The fact that 98% of Catholic women have used birth control, in my view, is not an effective push back on the Catholic bishops religious liberty argument. If constitutionally protected religious liberty were really at stake the “everybody’s doing it” argument doesn’t hold water. I think court rulings on this subject are important to incorporate into pushback on the birth control controversy this week.
Legal precedents in the courts have ruled that certain religiously affiliated institutions can NOT opt out of contraception coverage in their health insurance plans. But you wouldn't know it based on commentary within the mainstream media in the past week responding to the Catholic bishops. The bishops are lobbying hard that Obama has “overreached” by assaulting religious liberty in that religious employers will be forced to violate their consciences by paying for birth control in their insurance plans. And they are having an impact in the media. EJ Dionne, Chris Matthews, Melinda Henneberger,, Mark Shields, David Brooksand USA Today, among others, have all parroted the Bishops’ seemingly convincing meme. And, the Obama Administration is not helping with its lackluster messaging on the topic.

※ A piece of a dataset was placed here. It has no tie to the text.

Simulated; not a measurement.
{"property": "segregation of a dopant, solute or vacancy to a planar fault", "host": "Si", "host_structure": "diamond-cubic", "fault": "coherent twin boundary on (1 1 1)", "guest": "Ti on a site of Si, neutral", "series": ["Guests on sites of Si at the coherent twin boundary on (1 1 1) in diamond-cubic Si"], "definition": "A segregation energy is that of the cell with the guest at a site, less that with it at the reference, 8.2 Å from the fault's middle. A negative one means that the fault binds the guest. The record is for this charge alone, which needn't be the stable one.", "method": "r²SCAN in VASP 6.6.1, with plane waves and PAW, in a fixed periodic cell of 288 sites, in which the faults lie 19 Å apart and the guest 13.3 Å from its images. The learned potential PET-MAD, which knows no charge, relaxed 24 starts, with the guest or its neighbours pushed off each site. r²SCAN relaxed every atom, from each ideal site, shaken and without symmetry. It took the PAW files Si and Ti_sv, and our own optimiser moved the atoms. Any Bader charges are critic2's, on VASP's grid, and any moments are within the PAW spheres. The plane waves had a cutoff of 350 eV, with Gaussian smearing of 0.01 eV, and energies are taken to zero width. The k-mesh was 2×2×1, shifted off Γ. Each final structure was run with and without spin, unless it had closed shells and a gap of over 0.4 eV, and the lower state kept. HSE06 and PBEsol repeated the main sites as single points on r²SCAN's structures, at 350 and 350 eV. The structures were scaled by 0.999 for PBEsol, which brings the pure host to that functional's own volume. HSE06 began from r²SCAN's spin, at the one k-point (¼, ¼, ¼) and with a coarser grid for the orbitals, and its energies add r²SCAN's change from those to its own mesh and grid. There is no spin–orbit coupling, and no vibration or temperature. Neighbours are listed out to 2.87 Å, or to 1.22 times the nearest one's distance if that is more. The clean fault's and the perfect crystal's values are from smaller cells, with their own meshes and cutoffs.", "known_errors": "No segregation energy has been checked against a measurement. Wider or longer cells moved ten guests' energies by 0.003 eV (3%) on average, and at most by 0.019. A search with about three times the starts, and harder shakes, changed one of 32 cases drawn at random by over 0.01 eV: an interstitial H, by 0.08. None of those guests had a lone pair. Any checks and tests that are quoted were made in another program, our DFT code, on like cells. On 33 cases in semiconductors, the two programs' segregation energies differed on average by 0.005 eV (2%) in r²SCAN and 0.004 (2%) in HSE06, and at most by 0.04 of 1.5 eV.", "segregation_energy_on_the_site_nearest_the_fault's_middle_eV": {"r2SCAN": -0.028, "HSE06": -0.027, "PBEsol": -0.028}, "agreement": "The methods agree on the sign. They span 0.001, or 4% of their mean size.", "lowest_site_near_the_fault": {"height_ang": -1.97, "segregation_energy_eV": {"r2SCAN": -0.042, "HSE06": -0.035, "PBEsol": -0.033}}, "sites": [{"height_ang": -1.19, "segregation_energy_eV": {"r2SCAN": -0.028, "HSE06": -0.027, "PBEsol": -0.028}, "r2SCAN": {"without_the_guest": {"stacking": "hexagonal", "neighbours_ang": "3 Si at 2.356, 1 Si at 2.374"}, "neighbours_ang": "1 Si at 2.496, 3 Si at 2.505", "move_off_the_site_ang": 0.02, "bader_charge_e": 1.2, "gap_on_a_mesh_that_misses_the_band_edges_eV": 0.97}}, {"height_ang": -1.97, "segregation_energy_eV": {"r2SCAN": -0.042, "HSE06": -0.035, "PBEsol": -0.033}, "r2SCAN": {"without_the_guest": {"stacking": "cubic", "neighbours_ang": "4 Si at 2.356"}, "neighbours_ang": "3 Si at 2.505, 1 Si at 2.517", "move_off_the_site_ang": 0.05, "bader_charge_e": 1.2, "gap_on_a_mesh_that_misses_the_band_edges_eV": 0.92}}, {"height_ang": -4.33, "segregation_energy_eV": {"r2SCAN": 0.008}, "r2SCAN": {"without_the_guest": {"stacking": "cubic", "neighbours_ang": "4 Si at 2.355"}, "neighbours_ang": "4 Si at 2.500", "move_off_the_site_ang": 0.01, "bader_charge_e": 1.2, "gap_on_a_mesh_that_misses_the_band_edges_eV": 0.93}}, {"height_ang": -5.11, "segregation_energy_eV": {"r2SCAN": 0.013}, "r2SCAN": {"without_the_guest": {"stacking": "cubic", "neighbours_ang": "4 Si at 2.355"}, "neighbours_ang": "4 Si at 2.502", "move_off_the_site_ang": 0.0, "bader_charge_e": 1.2, "gap_on_a_mesh_that_misses_the_band_edges_eV": 0.92}}, {"height_ang": -7.47, "segregation_energy_eV": {"r2SCAN": 0.001}, "r2SCAN": {"without_the_guest": {"stacking": "cubic", "neighbours_ang": "4 Si at 2.355"}, "neighbours_ang": "4 Si at 2.502", "move_off_the_site_ang": 0.0, "bader_charge_e": 1.2, "gap_on_a_mesh_that_misses_the_band_edges_eV": 0.92}}, {"height_ang": 8.25, "role": "the reference", "stands_at_eV": 0.0, "r2SCAN": {"without_the_guest": {"stacking": "cubic", "neighbours_ang": "4 Si at 2.355"}, "neighbours_ang": "4 Si at 2.503", "move_off_the_site_ang": 0.0, "bader_charge_e": 1.2, "gap_on_a_mesh_that_misses_the_band_edges_eV": 0.92}}], "change_in_the_fault's_energy_for_each_percent_of_those_sites_mJ_per_m2": {"about": "It's an estimate for dilute guests spread at random, with no segregation. One part sums the energies on the 8 atomic planes of Si nearest the fault, and is uncertain by about 0.5, from the reference alone. The other is from the fault's own stress, as each per cent changes the lattice by +0.154%, taken as alike along all axes.", "r2SCAN": -0.2, "its_parts": {"from_the_sites": -1.2, "from_the_lattice": 1.0}}, "relaxation_volume_at_the_reference_from_the_cell's_pressure_r2SCAN_ang3": 9.3, "clean_fault_r2SCAN": {"energy_mJ_per_m2": 19.0, "expansion_along_the_normal_ang": 0.017, "volume_for_each_site_ang3": 20.14}, "perfect_crystal_r2SCAN": {"space_group": "Fd-3m (227)", "unstrained_cell_to_which_the_indices_refer": {"a_ang": 5.44, "b_ang": 5.44, "c_ang": 5.44, "alpha": 90.0, "beta": 90.0, "gamma": 90.0}, "bulk_modulus_at_fixed_shape_and_sites_GPa": 98, "unstrained_gap_on_its_own_denser_mesh_eV": 0.78}, "structures_r2SCAN": {"about": "The atoms are those nearest the guest, in Å from it, with z along the fault's normal.", "cell_ang": [[11.54, -6.663, 0.0], [0.0, 13.325, 0.0], [0.0, 0.0, 37.723]], "at_a_height_of_-1.19_ang": ["Ti 0.000 0.000 0.000", "Si -0.001 -0.001 2.496", "Si 2.038 1.175 -0.863", "Si -2.038 1.175 -0.863", "Si -0.001 -2.352 -0.863", "Si 1.937 3.358 -0.018", "Si 3.877 -0.004 -0.018", "Si -3.878 -0.004 -0.018", "Si -1.938 3.359 -0.018", "Si -1.942 -3.358 -0.018", "Si 1.940 -3.359 -0.018", "Si 1.944 1.122 3.174", "Si -1.946 1.122 3.173", "Si 0.000 -2.248 3.174", "Si 1.940 1.120 -3.201", "Si -1.941 1.120 -3.201", "Si -0.001 -2.241 -3.201"], "at_the_reference": ["Ti 0.000 0.000 0.000", "Si 2.041 1.178 -0.841", "Si 0.000 -2.357 -0.839", "Si -2.042 1.177 -0.840", "Si 0.000 0.000 2.505", "Si 1.936 3.361 0.000", "Si 3.879 -0.004 0.001", "Si -1.938 3.360 0.000", "Si -3.880 -0.004 0.000", "Si -1.943 -3.359 0.001", "Si 1.942 -3.360 0.001", "Si -0.001 2.245 3.170", "Si 1.944 -1.123 3.171", "Si -1.945 -1.123 3.171", "Si 1.938 1.118 -3.179", "Si -0.001 -2.241 -3.179", "Si -1.941 1.118 -3.179"]}, "run_times": ["r²SCAN relaxation of the perfect crystal, in VASP (2 atoms): 40 s on 16 vCPUs (AMD EPYC).", "r²SCAN relaxation of a fault, with single points of it and of the perfect crystal, in VASP (24 atoms): 175 s on 32 vCPUs (Intel Xeon).", "a search of a guest's sites and forms on the learned potential PET-MAD (288 atoms): 143 s on 16 vCPUs (AMD EPYC).", "r²SCAN runs of the wide cell without a guest, in VASP, 2 runs (288 atoms): 926 to 2,987 s each on 32 vCPUs (AMD EPYC).", "r²SCAN relaxation and single point of a guest at one site, in VASP, 6 runs (288 atoms): 3,186 to 4,632 s each on 32 vCPUs (AMD EPYC).", "HSE06 single points on r²SCAN's structures, in VASP, 3 runs (288 atoms): 4,384 to 5,335 s each on 32 vCPUs (AMD EPYC).", "PBEsol search for the perfect crystal's volume, in VASP (2 atoms): 10 s on 16 vCPUs (Intel Xeon).", "PBEsol single points on r²SCAN's structures, in VASP, 3 runs (288 atoms): 1,678 to 5,462 s each on 32 vCPUs (AMD EPYC)."]}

But there are other liberties at stake here besides religious liberty, namely, that is, the rights of employees to be free from discrimination (shocking, I know). We are not hearing much about this. Not surprisingly since the MSM no longer does real journalism and therefore hasn't bothered to research the background. But legal case history shows that courts, including the U.S. Supreme Court , have previously ruled in favor of nondiscrimination against employees against the "religious liberties" arguments of certain religious employers on the issue of contraception.